Turning to the recovery of attorney’s fees under Washington law, the Court of Appeals acknowledged that Washington courts only permit the recovery of attorney’s fees in limited circumstances.  However the court did point out that amongst other things, the fees at issue were incurred not in the breach of contract action, but in defending the action for injunction which was found to violate the RAND agreement.  The court added:
“As losses independent of the current litigation and triggered by the contract-breaching conduct, they are best characterised as recoverable consequential contract damages…”
  1. The district court abused its discretion in two contested evidentiary rulings
In determining whether or not the district court abused its discretion in admitting evidence, the Court of Appeals had to be satisfied by Microsoft “that it [was] more probable than not that the jury would have reached the same verdict.” Motorola argued that the district court had abused its discretion in admitting findings from its RAND order, on the basis that those findings were not relevant, prejudicial and a violation of the Seventh Amendment right to a jury trial. 

The Court of Appeals was not convinced by Motorola’s reasoning.  It pointed out that Motorola had waived its right to a jury trial on the RAND determination: it did not qualify its involvement in the bench trial.  Furthermore the court was not persuaded by Motorola’s argument that the jury would determine the underlying facts of the bench trial:
“The parties agreed to a bench trial in order to spare the jury from becoming entangled in complicated technical minutiae…”

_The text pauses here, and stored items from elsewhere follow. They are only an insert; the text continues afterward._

{"compound": "cubic Hf2NiAg", "space_group": "Fm-3m", "method": "LDA", "volume [Å³ per atom]": 16.7}
{"compound": "W3Ta", "space_group": "Ama2", "method": "EAM (force field)", "volume [Å³ per atom]": 17.1}
{"compound": "cubic ordered HgTe0.25S0.75", "space_group": "P-43m", "method": "r2SCAN", "volume [Å³ per atom]": 28.4}
{"compound": "rhombohedral NbTiCN", "space_group": "R3m", "method": "PET-OMat-S (machine-learned potential)", "volume [Å³ per atom]": 10.6}
{"compound": "monoclinic Cu2HgSiSe2Te2", "space_group": "C2", "method": "PBEsol", "volume [Å³ per atom]": 24.6}
{"compound": "orthorhombic Pd3In", "space_group": "Pmmn", "method": "PET-MAD-S 1.6 (machine-learned potential)", "volume [Å³ per atom]": 16.0}
{"compound": "trigonal SnMoS3Te", "space_group": "P3m1", "method": "HSE06+D3(BJ)", "volume [Å³ per atom]": 20.9}
{"compound": "tetragonal MoFe3Si2", "space_group": "P4/mmm", "system": "+0.8% uniaxial strain parallel to [001]", "method": "HSE06", "volume [Å³ per atom]": 10.8}
{"compound": "tetragonal SrNi2As2", "space_group": "I4/mmm", "method": "SevenNet-0 (machine-learned potential)", "volume [Å³ per atom]": 18.0}
{"compound": "monoclinic CsInSe", "space_group": "C2/m", "method": "AM05", "volume [Å³ per atom]": 41.4}
{"compound": "Be3RuTi4", "space_group": "Im-3m", "method": "PET-OMAD-S (machine-learned potential)", "volume [Å³ per atom]": 13.0}
{"compound": "trigonal HgB2Si8N8", "space_group": "P-3m1", "method": "LDA", "volume [Å³ per atom]": 18.1}
{"compound": "CoPt2Cu", "space_group": "P4/mmm", "method": "SevenNet-0 (machine-learned potential)", "volume [Å³ per atom]": 13.8}
{"compound": "hexagonal Hf3N", "space_group": "P6322", "method": "HSE06", "volume [Å³ per atom]": 17.5}
{"compound": "trigonal InGa5As6", "space_group": "P31m", "method": "r2SCAN", "volume [Å³ per atom]": 23.6}
{"compound": "orthorhombic WMoRuNi", "space_group": "Pmm2", "method": "MACE-MPA-0 (machine-learned potential)", "volume [Å³ per atom]": 14.1}
{"compound": "C2F6O3", "space_group": "P-1", "system": "at 4.5 GPa", "method": "PET-OMat-S+D3(BJ) (machine-learned potential)", "volume [Å³ per atom]": 10.3, "lab value": "C2F6O3 (P-1) at ambient pressure: volume 12.73 Å³/atom (diffraction)"}
{"compound": "Ga2AsSb", "space_group": "P3m1", "system": "at 2 GPa", "method": "r2SCAN+rVV10", "volume [Å³ per atom]": 24.7}
{"compound": "orthorhombic ordered Ge0.5Si0.5O2", "space_group": "Cmmm", "system": "at p = 6 GPa", "method": "r2SCAN", "volume [Å³ per atom]": 8.4}
{"compound": "tetragonal AuAlTe2", "space_group": "I-42d", "method": "HSE06", "volume [Å³ per atom]": 29.9}
{"compound": "tetragonal LaTaO4", "space_group": "I41/a", "system": "+1.2% biaxial strain parallel to (001)", "method": "r2SCAN", "volume [Å³ per atom]": 14.3, "lab value": "unstrained LaTaO4 (Cmc21): volume 13.61 Å³/atom (diffraction)"}
{"compound": "cubic Ti6In2CN", "space_group": "Fm-3m", "method": "LDA", "volume [Å³ per atom]": 14.2}
{"compound": "rhombohedral KYIn2Cl6", "space_group": "R3", "method": "HSE06", "volume [Å³ per atom]": 34.3}
{"compound": "ScZrSnC", "space_group": "P-3m1", "method": "LDA", "volume [Å³ per atom]": 17.3}
{"compound": "tetragonal Ni2Co3", "space_group": "I4/mmm", "method": "PET-OMat-S (machine-learned potential)", "volume [Å³ per atom]": 11.0}
{"compound": "triclinic LiSe", "space_group": "P-1", "method": "r2SCAN", "volume [Å³ per atom]": 21.0}
{"compound": "cubic Ni3Ag", "space_group": "Pm-3m", "method": "TPSS", "volume [Å³ per atom]": 12.1}
{"compound": "γ-TaNO", "system": "-2.4% biaxial strain parallel to (001)", "method": "PBEsol", "volume [Å³ per atom]": 13.0, "lab value": "unstrained TaNO (C2/m): volume 13.51 Å³/atom (diffraction)"}
{"compound": "monoclinic ZnCdSn2P2As2", "space_group": "C2", "method": "HSE06", "volume [Å³ per atom]": 25.5}
{"compound": "rhombohedral GaN", "space_group": "R3m", "method": "PET-MAD-S 1.6 (machine-learned potential)", "volume [Å³ per atom]": 11.4, "lab value": "GaN (P63mc): volume 11.52 Å³/atom (diffraction)"}
{"compound": "hexagonal CsLiSe", "space_group": "P-6m2", "method": "r2SCAN", "volume [Å³ per atom]": 31.0}
{"compound": "LiTiRhPb", "space_group": "F-43m", "system": "-0.5% uniaxial strain along [001]", "method": "PET-OMat-S (machine-learned potential)", "volume [Å³ per atom]": 16.4}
First-principles data

crystal & space group & method & remark & result \\
\hline
FeAsO$_{4}$ & #74 & r²SCAN+U & - & bulk modulus B 95 GPa \\
Bi$_{2}$TeSI$_{2}$ & #6 & r²SCAN+rVV10 & - & electron occupation of the 6s subshell per bismuth atom 2.0; centre of gravity of the occupied Bi 6s states with respect to the top of the valence band -10.13 eV; electron occupation of the 6p subshell per bismuth atom 2.4; electron occupation of the 5s subshell per tellurium atom 1.9; centre of gravity of the occupied Te 5s states with respect to the top of the valence band -10.03 eV; electron occupation of the 5p subshell per tellurium atom 4.3 \\
ZrCu4Ga & F-43m & DFT (r2SCAN) & - & ħω_p (intraband, unscreened) 3.96 eV; energy of the lowest plasmon mode 14.43 eV; plasmonic quality factor −ε$_{1}$/ε$_{2}$ at 633 nm 0.51; solar absorptance of an opaque sample 34 %; fraction of daylight transmitted by a 10-nm-thick film 16 %; mean interband ε″ (800–2500 nm) 37 \\
Fe6NiPt & Cmmm & DFT (r2SCAN) & - & theoretical band gap in the presence of spin-orbit coupling 0.00 eV \\
SrCdGeS$_{4}$ & #40 & r²SCAN+rVV10 & - & bulk modulus B 42 GPa \\
UScTc$_{2}$ intermetallic & #123 & DFT (r2SCAN) & - & Drude plasma energy ħΩ_p 4.78 eV; root-mean-square Fermi velocity 4.36 ×10⁵ m/s; product of electrical resistivity ρ and carrier mean free path λ 10.5 ×10⁻¹⁶ Ω m²; min. plasma freq. 4.72 eV; largest principal value of ω$_{p}$ 4.89 eV; ρ × λ (best axis) 9.97 ×10⁻¹⁶ Ω m² \\
Ba3YIrO6 & R-3c & DFT (r2SCAN) & - & electron occupation of the 2p subshell per oxygen atom 5.1; centre of gravity of the occupied O 2p states with respect to the top of the valence band -3.24 eV \\
Pt$_{9}$GaSn$_{2}$ intermetallic & #123 & DFT (r2SCAN) & - & Bader partial charge averaged over Pt sites -0.39 e; Bader partial charge averaged over Ga sites 0.99 e; Bader partial charge averaged over Sn sites 1.25 e \\
La$_{3}$AuZn$_{2}$ intermetallic & #123 & DFT (r2SCAN) & - & interband contribution to ε$_{2}$ at 3 eV 7.2; interband contribution to ε$_{2}$ at 5 eV 7.9 \\
rhodium indium carbide Rh$_{3}$InC & #221 & DFT (r2SCAN) & - & L* (CIELAB colour) 78; CIELAB red-green coordinate a* 6; b* value 0.00; CIELAB chroma C* 6 \\
C$_{10}$H$_{9}$BrClNO$_{2}$ & #4 & hybrid DFT (HSE06) & - & theoretical E$_{g}$ 4.91 eV \\
Li2SrGeO2S2 & C2 & DFT (r2SCAN) & - & main component V$_{zz}$ of the EFG tensor at Li -0.30 ×10²¹ V/m²; quadrupole asymmetry parameter for lithium 0.71; absolute value of eQV_zz/h at the lithium nucleus 0.291 MHz; Li NQR frequency ν$_{NQR}$ (highest line) 0.157 MHz; main component V$_{zz}$ of the EFG tensor at Sr -9.87 ×10²¹ V/m²; quadrupole asymmetry parameter for strontium 0.33 \\
YVFe11 & Imm2 & DFT (r2SCAN) & metallic, and in good metals electrons carry most of the heat & K/μ 1.83; longitudinal wave speed c$_{L}$ 5.86 km s⁻¹; shear-wave speed c$_{s}$ 3.30 km s⁻¹; average sound speed v$_{avg}$ 3.67 km s⁻¹; Θ$_{D}$ 461 K; glass limit of κ$_{lat}$ 1.2 W m⁻¹ K⁻¹ \\
CrGeTe4 & Imma & r²SCAN+rVV10 & - & Drude plasma energy ħΩ_p 2.73 eV; root-mean-square Fermi velocity 3.79 ×10⁵ m/s; product of electrical resistivity ρ and carrier mean free path λ 27.9 ×10⁻¹⁶ Ω m²; min. plasma freq. 2.43 eV; largest principal value of ω$_{p}$ 3.23 eV; ρ × λ (best axis) 21.3 ×10⁻¹⁶ Ω m² \\
barium rhodium silicide BaRh$_{2}$Si$_{2}$ & #14 & DFT (r2SCAN) & - & Drude plasma energy ħΩ_p 2.30 eV; root-mean-square Fermi velocity 3.58 ×10⁵ m/s; product of electrical resistivity ρ and carrier mean free path λ 35.2 ×10⁻¹⁶ Ω m²; min. plasma freq. 1.48 eV; largest principal value of ω$_{p}$ 3.30 eV; ρ × λ (best axis) 18.2 ×10⁻¹⁶ Ω m² \\
Ir4Ge5 & P-4c2 & r²SCAN shifted to the HSE06 gap & - & long-wavelength index of refraction 4.93; ε$_{∞}$ 24.3; n at 589 nm 4.82; long-wavelength Δn 0.129; birefringence at 589 nm 0.506; E$_{onset}$ (direct absorption, α = 1/μm) 0.49 eV \\
Y$_{2}$Ni$_{2}$Pt$_{5}$Ga intermetallic & #127 & DFT (r2SCAN) & - & magnitude of the Ni spin magnetic moment with spin-orbit coupling 0.24 μB; spin contribution to the total magnetic moment with SOC 0.57 μB per formula unit \\
FrHCl$_{2}$ & #71 & r²SCAN+rVV10 & - & electron band mass 0.44 m_e \\
lanthanum nickel phosphide LaNi$_{5}$P$_{3}$ & #63 & DFT (r2SCAN) & metallic, and in good metals electrons carry most of the heat & K/μ 2.23; longitudinal wave speed c$_{L}$ 6.19 km s⁻¹; shear-wave speed c$_{s}$ 3.28 km s⁻¹; average sound speed v$_{avg}$ 3.67 km s⁻¹; Θ$_{D}$ 460 K; glass limit of κ$_{lat}$ 1.3 W m⁻¹ K⁻¹ \\
monoclinic KClO$_{3}$ & #11 & DFT (r2SCAN) & - & C$_{46}$ 1.9 GPa \\
rubidium lanthanum indium chloride RbLaIn$_{2}$Cl$_{6}$ & #146 & r²SCAN+rVV10 & - & E(VB) − E(VB−1) 0.22 eV \\
La3CuSnSe7 & P63 & r²SCAN+rVV10 & - & dE_g/dP 0.3 meV/GPa; theoretical derivative of the band gap with respect to ln V -0.02 eV; theoretical slope of the minimum direct gap vs. ln(V/V$_{0}$) -0.12 eV; B 54.5 GPa \\
RbCr(CO$_{3}$)$_{2}$ & #148 & r²SCAN+U & - & Bader partial charge averaged over Rb sites 0.90 e; Bader partial charge averaged over Cr sites 1.98 e; Bader partial charge averaged over C sites 2.38 e; Bader partial charge averaged over O sites -1.27 e \\
Zr$_{4}$Nb$_{2}$C$_{3}$Bi$_{3}$ & #15 & DFT (r2SCAN) & - & Nb–C nearest-neighbor distance 2.24 Å; Zr–C nearest-neighbor distance 2.32 Å; Zr–Bi nearest-neighbor distance 3.07 Å \\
When LaRh3Sb2 in C2/m is calculated with r2SCAN, harmonic, the top of the phonon spectrum by r2SCAN is 255 cm⁻¹, the lowest phonon among the waves that double the cell (negative if imaginary) by r2SCAN is 35 cm⁻¹, the ratio of the lowest phonon gap's upper edge to its lower (1 if there is no gap) by r2SCAN is 1.03, the root-mean-square displacement of Sb along one axis at 0 K by r2SCAN is 0.0333 Å, the mean frequency of Sb's vibrations by r2SCAN is 155 cm⁻¹ and the mean force constant of Sb by r2SCAN is 197 N/m.

When the Li-Hf-Pd compound LiHfPd in P4/nmm is calculated with r²SCAN, the density is 9.47 g/cm³, the energy above competing phases is -19 meV/atom, the cohesive energy is 4.50 eV/atom and the states at Fermi level is 0.34 per eV per atom.

When Mg2CdTe3 in Cc is calculated with an independent-particle absorption spectrum (r2SCAN, shifted to G0W0's gap), the calculated height of the onset of absorption above the band gap is 0.03 eV, the birefringence at 589 nm is 0.009 and the refractive index at 589 nm is 2.43.

When the Th5GeSe4(1 0 3) surface in Immm is calculated with r²SCAN (remark: perhaps lowered by a distortion), the surface energy is 0.93 J/m².

We ran r²SCAN on Ca4Hg3Bi in I4/mmm and found that its density is 7.28 g/cm³, its energy above competing phases is 13 meV/atom, its cohesive energy is 2.22 eV/atom and its states at Fermi level is 0.32 per eV per atom.

We ran r2SCAN, harmonic on V2BC in Cmcm and found that its lowest optical phonon at Γ (negative if imaginary) by r2SCAN is 180 cm⁻¹, its highest phonon at Γ without the LO shift by r2SCAN is 825 cm⁻¹, its lowest phonon among the waves that double the cell (negative if imaginary) by r2SCAN is 104 cm⁻¹, its most imaginary phonon (negative, or 0 if there is none) by r2SCAN is 0 cm⁻¹, its top of the phonon spectrum by r2SCAN is 840 cm⁻¹ and its mean phonon frequency by r2SCAN is 449 cm⁻¹.

We ran r²SCAN on Zn2SiSe4 in I-42m and found that its lattice thermal conductivity in its best direction at 300 K by the Boltzmann equation in r2SCAN is 9.81 W/(m K).

When the POBr3(0 1 0) surface in Pnma is calculated with r2SCAN+rVV10, the ionization potential is 7.08 eV.

When In2GeTe in I-42d is calculated with r²SCAN, the lattice thermal conductivity in r2SCAN at 300 K in the best direction is 5.70 W/(m K).

When the Eu-Ga-Sn compound EuGaSn in P63/mmc is calculated with r2SCAN, quasi-harmonic to first order, the mean linear thermal expansion at 300 K by r2SCAN is 14.4 10⁻⁶/K, the mean linear thermal expansion from 300 to 1000 K by r2SCAN is 14.7 10⁻⁶/K, the mean Grüneisen parameter at 300 K by r2SCAN is 1.25 and the thermal pressure coefficient at 300 K by r2SCAN is 1.89 MPa/K.

When C6O3N6 in P212121 is calculated with r2SCAN+rVV10, the net magnetic moment is 0.00 μB per atom.

When InGeTe3 in R-3 is calculated with r2SCAN+rVV10, the formation energy is -0.27 eV per atom.

We ran Slack's formula on r2SCAN+rVV10's elastic constants on lithium yttrium sulfide (Li5YS4) in C2/m and found that its lattice thermal conductivity at 300 K by Slack's formula is 8.56 W/(m K).

When magnesium tin antimonide (MgSn2Sb2) in Cmc21 is calculated with r2SCAN+rVV10, the ratio of the second-greatest to the greatest of the three principal plasma energies is 0.99, the share of sunlight that a flat surface absorbs is 33 %, the transmittance of daylight through a film 10 nm thick is 11 %, the plasmonic quality −ε1/ε2 at 633 nm is 0.08, the reflectance at 633 nm is 65 % and the contrast of the reflectance between polarisations at 633 nm is 12 points.

When ZnNi2O3(O2) in C2/m is calculated with r²SCAN, the formation energy is -0.98 eV per atom.

When Zn2PbGeAs4 in I-4 is calculated with r²SCAN, the volume is 24.5 Å³ per atom.

We ran r2SCAN, with independent particles on beta-CoGa and found that its film's extinction coefficient k at 248 nm is 1.85 and its film's refractive index n at 248 nm is 3.14.

When magnesium indium oxide (MgIn2O4) in Pnma is calculated with r2SCAN, of the electrons alone, at long wavelengths, the birefringence is 0.035 and the refractive index is 2.043.

We ran AMSET, without screening, in r2SCAN with spin-orbit coupling on Bi2OS2 in P4/nmm (temperature: 300, carriers: holes, doping: 19) and found that its mobility of holes at 300 K by AMSET is 130 cm²/(V s), its Seebeck coefficient with 10¹⁹ holes per cm³ at 300 K by AMSET is 254 μV/K and its peak power factor with holes at 300 K by AMSET is 14.7 μW/(cm K²).

When Li4Mn3Ti5O16 in Cm is calculated with r2SCAN+U, the volume is 10.4 Å³ per atom.

We ran r²SCAN on the V-Ir compound V7Ir in Im-3m and found that its density is 8.62 g/cm³, its energy above competing phases is 12 meV/atom, its cohesive energy is 5.28 eV/atom and its states at Fermi level is 1.26 per eV per atom.

When lanthanum magnesium zinc phosphide (LaMg2ZnP3) in P63/mmc is calculated with r2SCAN's bands fitted to HSE06's (with spin-orbit coupling), the band gap of the bands used, in HSE06 with spin-orbit coupling is 1.08 eV.

We ran Slack's formula on r2SCAN's elastic constants on cesium yttrium mercury selenide (CsYHgSe3) in Cmcm and found that its lattice thermal conductivity at 300 K by Slack's formula is 1.6 W/(m K).

We ran HSE06 on AgCu2SbTe4 in I-42m and found that its calculated band gap is 0.31 eV.

When ScZrNi2SnSb in R3m is calculated with r²SCAN, the formation energy is -0.86 eV per atom.

We ran r²SCAN on the Mg-Ga compound MgGa in I41/a and found that its resistivity at 300 K of a square wire 8 nm wide in r2SCAN, with any correction for spin-orbit coupling is 37.9 μΩ cm, its Drude lifetime of the electrons at 300 K in r2SCAN, with any correction for spin-orbit coupling is 8.3 fs, its phonon-limited resistivity at 77 K by Ziman's formula in r2SCAN, with any correction for spin-orbit coupling is 4.23 μΩ cm, its plasma energy in r2SCAN, with any correction for spin-orbit coupling is 5.04 eV, its rise of the phonon-limited resistivity with temperature at 300 K in r2SCAN, with any correction for spin-orbit coupling is 0.355 % per K and its ratio of the highest to the lowest resistivity by direction is 1.71.

We ran r²SCAN on Zr4CN in I41md and found that its formation energy is -1.04 eV per atom.

We ran Ziman's formula (on r2SCAN's electron-phonon coupling, with PBEsol's spin-orbit correction) on the Ta-W compound TaW in Fd-3m and found that its rise of the phonon-limited resistivity with temperature at 300 K in r2SCAN, with any correction for spin-orbit coupling is 0.362 % per K.

When tin oxide (Sn2O3) in P21/c is calculated with HSE06, the calculated band gap is 2.59 eV.

When the Ti-Mo-Re compound Ti4MoRe5 in P4/mmm is calculated with r²SCAN, the density is 13.48 g/cm³, the energy above competing phases is 34 meV/atom, the cohesive energy is 6.61 eV/atom and the states at Fermi level is 0.59 per eV per atom.

We ran r²SCAN on molybdenum cadmium carbide (Mo2CdC) in P63/mmc and found that its formation energy is 0.06 eV per atom.

When Sc3TaN4 in Cmmm is calculated with PBEsol, the bulk modulus is 250 GPa.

Motorola also argued that the decision of the district court to allow Microsoft to admit evidence of a settled investigation between the FTC and Motorola – which did not constitute an admission of a violation of the law – was wrong. Specifically Motorola pointed to Federal Evidence Rules 403 and 408.  The Court of Appeals acknowledged the exclusionary power of Rule 403 in respect of evidence “if its probative value is substantially outweighed by a danger of…unfair prejudice.”  However the court pointed out that the inclusion of the evidence regarding the FTC investigation while potentially prejudicial did not outweigh its probative value: it was admitted merely to demonstrate that Motorola was aware that the FTC and Microsoft found its actions questionable, not to evidence any conclusions the FTC made in respect of Motorola’s activities.  The Court of Appeals also pointed out that Motorola’s reliance of Federal Evidence Rule 408 is subject to exceptions, namely to demonstrate notice or knowledge.